A couple of weeks later I see this other Paisa ( what they call themselves ) out on the yard wearin’ them selfsame Filas, the only pair like ’em on the yard. So I pull up on him and in my best gringo spainish ask him how he got ’em: he told me that he had bought ’em. I have to admit it right here and now, I was a little thrown back by it…angry even…I friggin’ loved those shoes.
Anyway, water under the bridge.
Recently they started to sellin’ a pair of New Balance sneakers that everybody was sayin’ were the most comfortable shoe they had ever sold. Bein’ that I do a lot of walkin’ my ears perked up and I decided to investigate just how comfortable they actually were, so I asked a friend of mine who had a pair if I could try his on…son, they was all that! I wanted a pair badly. However, there was one problem, I didn’t have the money to get ’em…they were seventy dollars!
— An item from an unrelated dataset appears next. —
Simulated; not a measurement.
{"formula": "HfO2", "space_group": "P2_1/c", "property": "relaxed structure and ground state", "method": {"name": "BLYP", "program": "dft", "in_general": "The crystal is relaxed with density functional theory in a plane-wave PAW code, using BLYP, a GGA functional, with spin. DFT starts from a learned potential's guess (PET-MAD or PET-OMat) where that lies near the starting structure, and from the starting structure too where the guess goes far. A few collinear magnetic orders are tried wherever a moment survives, and the relaxation keeps the starting symmetry unless such an order lowers it. All this is at 0 K, for perfectly ordered crystals, without zero-point energy, spin–orbit coupling, a Hubbard U or long-range dispersion forces."}, "values": {"volume_Å3_per_atom": 12.16, "density_g_per_cm3": 9.58, "formation_energy_eV_per_atom": -3.612, "band_gap_eV": 4.08, "least_direct_gap_eV": 4.14, "magnetic_order": "none"}, "structure": {"cell": {"a": 5.214, "b": 5.237, "c": 5.42, "beta": 99.59}, "sites": [["Hf", "4e", 0.2258, 0.0422, 0.2911], ["O", "4e", 0.0489, 0.7437, 0.5271], ["O", "4e", 0.4358, 0.1783, 0.6455]], "relaxed_in": "BLYP", "starting_structure": "a measured one from the Crystallography Open Database", "before_relaxation": {"space_group": "P2_1/c", "cell": {"a": 5.118, "b": 5.186, "c": 5.284, "beta": 99.35}, "sites": [["Hf", "4e", 0.2245, 0.0397, 0.292], ["O", "4e", 0.0513, 0.7419, 0.5199], ["O", "4e", 0.4258, 0.1684, 0.6533]]}}, "measured": ["Measured at an unlisted temperature: a = 5.118 Å, b = 5.186 Å, c = 5.284 Å and β = 99.35° (Journal of Solid State Chemistry 179, 512, 2006; COD 1528988). The relaxed volume is 5.5% larger. In the measured cell, the relaxed fractional coordinates put every atom within 0.09 Å of its measured place."], "notes_on_the_results": {"notes": ["Relaxed HfO₂: space group P2_1/c, 12 atoms in the primitive cell, 12.16 Å³ per atom, 9.58 g/cm³", "Neighbours: Hf has 7 O at 2.06 to 2.31 Å. O1 has 4 Hf (1 at 2.17, 1 at 2.18 and 2 at 2.31 Å). O2 has 3 Hf (1 at 2.06, 1 at 2.09 and 1 at 2.17 Å). The shortest Hf–Hf distance is 3.37 Å.", "Formation energy: −3.612 eV per atom, from hcp Hf (space group P6_3/mmc) and O₂ molecules.", "Magnetism: no moments survive from a start with parallel spins.", "Band gap (BLYP): 4.08 eV, indirect, from Γ to the zone-boundary point k = (0.5, 0, 0). The least direct gap is 4.14 eV, at a point near k = (0.44, 0, 0.11). Here k is in the reciprocal axes of the conventional cell."]}, "run_times": {"this_calculation": ["BLYP single point, 2 runs (12 atoms): 17 s (72 k-points, spin-polarised) and 19 s (280 k-points) on 4 vCPUs (Intel Xeon).", "BLYP relaxation (12 atoms, 72 k-points, 8 steps): 56 s on 4 vCPUs (Intel Xeon).", "BLYP single point with band energies, 3 runs (12 atoms, 72 k-points): from 10 s (bands at 32 k-points) to 23 s (bands at 134 k-points) on 4 vCPUs (Intel Xeon), summing to 45 s.", "Together these used 9.1 vCPU-minutes."]}}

Week after week I watched people go to the store and buy them shoes, and I salivated at the mouth wanting to get me some…but alas, my family is very busy and the money I was expecting never came. I accepted the reality that by the time I would get my chance to buy ’em, that they’d be sold out…and the day came when that was true. I quit thinkin about it’, like I said, water under the bridge.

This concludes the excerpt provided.